Adding Sami because I am not sure why this patch would have much of an impact
in relation to LTO. https://git.kernel.org/tip/25cf0d8aa2a3 is the patch in
question.

If I can provide any further information or help debug, please let me know.

If you are interested in reproducing this locally, you will need a
fairly recent LLVM stack (I used the stable release/12.x branch) and to
cherry-pick commit 976aac5f8829 ("kcsan: Fix debugfs initcall return
type") to fix an unrelated build failure. My script [2] can build a
self-contained toolchain fairly quickly if you cannot get one from your
package manager. A command like below will speed up the build a bit:

$ ./build-llvm.py \
    --branch "release/12.x" \
    --build-stage1-only \
    --install-stage1-only \
    --projects "clang;lld" \
    --targets X86

After adding the "install/bin" directory to PATH:

$ echo "CONFIG_GCOV_KERNEL=n
CONFIG_KASAN=n
CONFIG_LTO_CLANG_THIN=y" >allmod.config

$ make -skj"$(nproc)" LLVM=1 LLVM_IAS=1 allmodconfig all

[1]: https://github.com/sharkdp/hyperfine
[2]: https://github.com/ClangBuiltLinux/tc-build

Cheers,
Nathan

•••••

Activities ::
1. In the message above on reproducing the LTO build, why does the writer say commit 976aac5f8829 must be cherry-picked? Answer in one to three sentences.
2. Answer these questions about the message above on reproducing the LTO build:
(a) Which LLVM branch did the writer use?
(b) Which directory should be added to PATH before running the build commands?
(c) To which file does the echo command write the configuration options?

Source data ::

•••••

First-principles data

optB88-vdW//rev-vdW-DF2 run on elementary step SiH* → H* + Si* on the Si-terminated NiSi2(111) slab (remark: the same calculation in rev-vdW-DF2 missed its lab check; no saddle, and the path may rise further) finished: E_max(proposed path) − E(adsorbed reactant) = 0.14 eV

First-principles data

With r2SCAN+rVV10, we obtain for Bi2SnS5 [P21/m] a crystal density of 5.84 g/cc, a decomposition energy (negative if stable) of 23 meV/atom and an atomization energy per atom of 3.45 eV per atom.

Calculations on BaSc2O4 [C2/c] with r2SCAN yield a crystal density of 4.94 g/cc, a decomposition energy (negative if stable) of -1 meV/atom and an atomization energy per atom of 6.65 eV per atom.

Calculations on MgRu [P4/mmm] with r2SCAN yield a crystal density of 6.63 g/cc, a decomposition energy (negative if stable) of 279 meV/atom, an atomization energy per atom of 3.84 eV per atom and a density of states at the Fermi level of 0.62 per eV per atom.

With r2SCAN, we obtain for Sc4MoN4 [P4/nmm] a crystal density of 5.16 g/cc, a decomposition energy (negative if stable) of 22 meV/atom, an atomization energy per atom of 6.46 eV per atom and a density of states at the Fermi level of 0.15 per eV per atom.

With r2SCAN+rVV10, we obtain for (AsF3)(BF3) [P-1] a crystal density of 2.90 g/cc and an atomization energy per atom of 4.47 eV per atom.

With r2SCAN, we obtain for Tl4TiO4 [P-1] a crystal density of 7.18 g/cc, a decomposition energy (negative if stable) of 46 meV/atom and an atomization energy per atom of 4.27 eV per atom.

Calculations on Li3Sc5Ga3H5 [Imm2] with r2SCAN yield a crystal density of 3.39 g/cc, a decomposition energy (negative if stable) of 52 meV/atom, an atomization energy per atom of 3.37 eV per atom and a density of states at the Fermi level of 0.30 per eV per atom.

Calculations on CuMgFeO3 [P4/nmm] with r2SCAN+U yield a crystal density of 5.49 g/cc, a decomposition energy (negative if stable) of 180 meV/atom and a density of states at the Fermi level of 0.42 per eV per atom.

With r2SCAN, we obtain for AgNbO2(O2) [Pc] a crystal density of 5.96 g/cc, a decomposition energy (negative if stable) of 195 meV/atom and an atomization energy per atom of 5.00 eV per atom.

Calculations on Ga2RuO5 [P2/m] with r2SCAN yield a crystal density of 6.15 g/cc, a decomposition energy (negative if stable) of 46 meV/atom and an atomization energy per atom of 4.98 eV per atom.

With r2SCAN, we obtain for LuOsPd [P-1] a crystal density of 14.70 g/cc, a decomposition energy (negative if stable) of 89 meV/atom, an atomization energy per atom of 6.11 eV per atom and a density of states at the Fermi level of 0.55 per eV per atom.

Calculations on Nb8Fe15Ru [R-3m] with r2SCAN yield a crystal density of 8.42 g/cc, a decomposition energy (negative if stable) of 27 meV/atom, an atomization energy per atom of 5.36 eV per atom and a density of states at the Fermi level of 1.01 per eV per atom.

First-principles data

Ge1 N2 O1 Si1 (Cm) was studied in r2SCAN, where its density equals 3.78 g/cm^3, its energy relative to competing phases equals 51 meV atom⁻¹ and its cohesive energy (E_coh) equals 5.43 eV atom⁻¹.
Within r2SCAN+rVV10, Cs2 Ga1 Na1 Sb2 (Ibam) is found to have a lowest optical phonon frequency at Γ of 46 cm-1 and a highest optical phonon frequency for q → 0 including the nonanalytic term of 191 cm-1.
crystal, space group, functional, result
MnCdK2Cl6, No. 225, r2SCAN+U+rVV10, energy above hull 48 meV/atom; density 2.91 g/cm³
AlCoCuSe4, No. 91, r²SCAN, states at the Fermi level per eV per atom of its element (Cu 3d) 0.59; states at the Fermi level per eV per atom of its element (Co 3d) 0.76; states at the Fermi level per eV per atom of its element (Al 3p) 0.072; states at the Fermi level per eV per atom of its element (Se 4p) 0.58
TiNbMnCo, F-43m, r²SCAN, magnetisation 0.24 T; spin polarisation at Fermi level 64 %
Fe2PS3, No. 6, r²SCAN, states at the Fermi level 0.097 per eV per atom
Ba2PuO10As2, No. 12, r²SCAN, net moment 0.13 μB/atom
Ba3Ag2Zn4, C2/m, r²SCAN, width of hyperbolic range 0.00 eV; mean interband ε2 from 800 to 2500 nm 36
Ba2Zn4Ge3Si, P-4m2, r²SCAN, mean interband ε2 from 800 to 2500 nm 16
Ca2Cu4GaSn3, P-4m2, r²SCAN, interband ε2 (0.5 eV) 49; interband ε2 (0.75 eV) 35; interband ε2 (1 eV) 18; interband ε2 (1.25 eV) 16; interband ε2 (1.5 eV) 17; interband ε2 (2 eV) 9.8
BaAg2PdF6, C2/m, r2SCAN + spin-orbit coupling, valence spin splitting 0.00 meV; valence spin splitting coefficient α 0.00 eV Å; conduction spin splitting 0.00 meV; conduction spin splitting coefficient α 0.00 eV Å
TiNpBa2S6, No. 225, r2SCAN+rVV10, net moment 0.30 μB/atom
Rb6OCl4, No. 167, r2SCAN+rVV10, nearest neighbours (Rb–O) 2.68 Å; nearest neighbours (Rb–Cl) 3.22 Å
IrRhCr2, No. 65, r²SCAN, bulk modulus 207 GPa
C17H11NO, P-1, r2SCAN+rVV10, volume 9.6 Å³/atom
Al3GaLa4, No. 25, r²SCAN, volume 29.4 Å³/atom
CaLa3Y3, P-1, r²SCAN, "electrons per atom (filled shells, La 5d) 2.5; band centre from the Fermi level (filled shells, La 5d) -0.95 eV; electrons per atom (filled shells, La 4f) 0.1; band centre from the Fermi level (filled shells, La 4f) -0.57 eV; electrons per atom (filled shells, Y 4d) 1.9; band centre from the Fermi level (filled shells, Y 4d) -0.82 eV"
CdTl2Rb2Br6, No. 12, HSE, calculated band gap 3.76 eV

Computed values

Zr3Ge3N8 [R3, rhombohedral]
functional: DFT-PBEsol
remark: doubtful: it includes the strain energy of another functional's geometry
formation energy per atom: -0.7 eV atom⁻¹

B13P2 [R-3m, rhombohedral], P = 8 GPa
functional: DFT (r2SCAN)
length of lattice vector a: 6.001 Å
cell parameter along the c axis: 12.41 Å
density ρ: 2.606 g/cm^3
mean NN distance: 1.741 Å
average nearest-neighbor distance at the 4-coordinate P site: 1.842 Å
measured: B13P2 (B4C type, rhombohedral, R-3m) at ambient pressure: a = 5.984, c = 11.85 Å (hexagonal axes); B13P2 (R-3m) at ambient pressure: density = 2.75 g/cm³ (X-ray)

C, sheet, -0.5% uniaxial strain in its plane, at right angles to a shortest lattice vector
functional: AIREBO (force field)
strain energy: 0.556 meV per atom
σ2D (uniaxial, tensile positive): -1.420 N/m

arsenic telluride (As2Te3), two-dimensional (2D) nanosheet
functional: DFT-PBEsol
calculated min. direct gap: 0.619 eV

In5GaAs6 [Cm, monoclinic]
functional: MACE-MPA-0 (machine-learned potential)
mean atomic volume: 29 A^3/atom

β′-molybdenum trioxide [P21/c, monoclinic], (001) in-plane biaxial strain of +1%
functional: DFT-PBEsol
strain energy: 0.659 meV per atom
mean in-plane normal stress in the tension-positive convention: 0.784 GPa

LiScS2 [R-3m, rhombohedral], (0001) in-plane biaxial strain of -1%
functional: DFT-PBE
mean atomic volume: 18 A^3/atom

ordered BiIn0.5Ga0.5O3 [P-3m1, trigonal]
functional: DFT (LDA)
mean atomic volume: 14 A^3/atom

arsenopyrite-type cobalt diantimonide, uniaxially strained by -2.4% along [100]
functional: SevenNet-0 (machine-learned potential)
strain energy: 2.745 meV per atom
uniaxial stress (+ tensile, − compressive): -1.779 GPa

K2NiF4-type strontium orthostannate [I4/mmm, tetragonal], (110) in-plane biaxial strain of +0.8%
functional: PET-OMAD-S (machine-learned potential)
strain energy: 1.271 meV per atom
mean in-plane normal stress in the tension-positive convention: 1.714 GPa

SrPtSb [P-6m2, hexagonal], (0001) in-plane biaxial strain of +0.75%
functional: DFT-PBEsol
length of lattice vector a: 4.545 Å
cell parameter along the c axis: 4.395 Å
density ρ: 8.543 g/cm^3
mean NN distance: 2.890 Å
shortest bond length from Pt to its first coordination sphere: 2.624 Å
longest Pt bond length in the first coordination shell: 2.624 Å
measured: unstrained SrPtSb (ordered AlB2 type, P-6m2): a = 4.504, c = 4.507 Å

ordered Sn0.25Ge0.75Te [Cm, monoclinic], (001) in-plane biaxial strain of -1.5%
functional: DFT-PBEsol
remark: doubtful: the gap is so narrow that the bands may be inverted
directional harmonic mean hole mass ⟨1/mh*⟩⁻¹: 0.113 mₑ

ordered Hf0.75Ti0.25S2 [I-42m, tetragonal]
functional: DFT (LDA)
remark: doubtful: it includes the strain energy of another functional's geometry
formation energy per atom: -1.4 eV atom⁻¹

CoPdGeSi [Pmn21], on the lattice of CoNiGeSi
functional: DFT-PBE
calculated band-gap energy: 0.0 eV

LuSc3AlN5 [R3m, rhombohedral]
functional: MACE-MPA-0 (machine-learned potential)
mean atomic volume: 11 A^3/atom

Cd3Mg3S5Te [P3m1, trigonal], strained +2.25% in shear between [0001] and [1-100]
functional: DFT-PBEsol
mean NN distance: 2.498 Å
shortest bond length from Cd to its first coordination sphere: 2.509 Å
longest Cd bond length in the first coordination shell: 2.803 Å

•••••

Answers by item ::
1. Commit 976aac5f8829 ("kcsan: Fix debugfs initcall return type") has to be cherry-picked because it fixes an unrelated build failure. Without it, the build would fail for a reason that has nothing to do with the problem under discussion.

2.
(a) The stable release/12.x branch.
(b) The "install/bin" directory.
(c) allmod.config.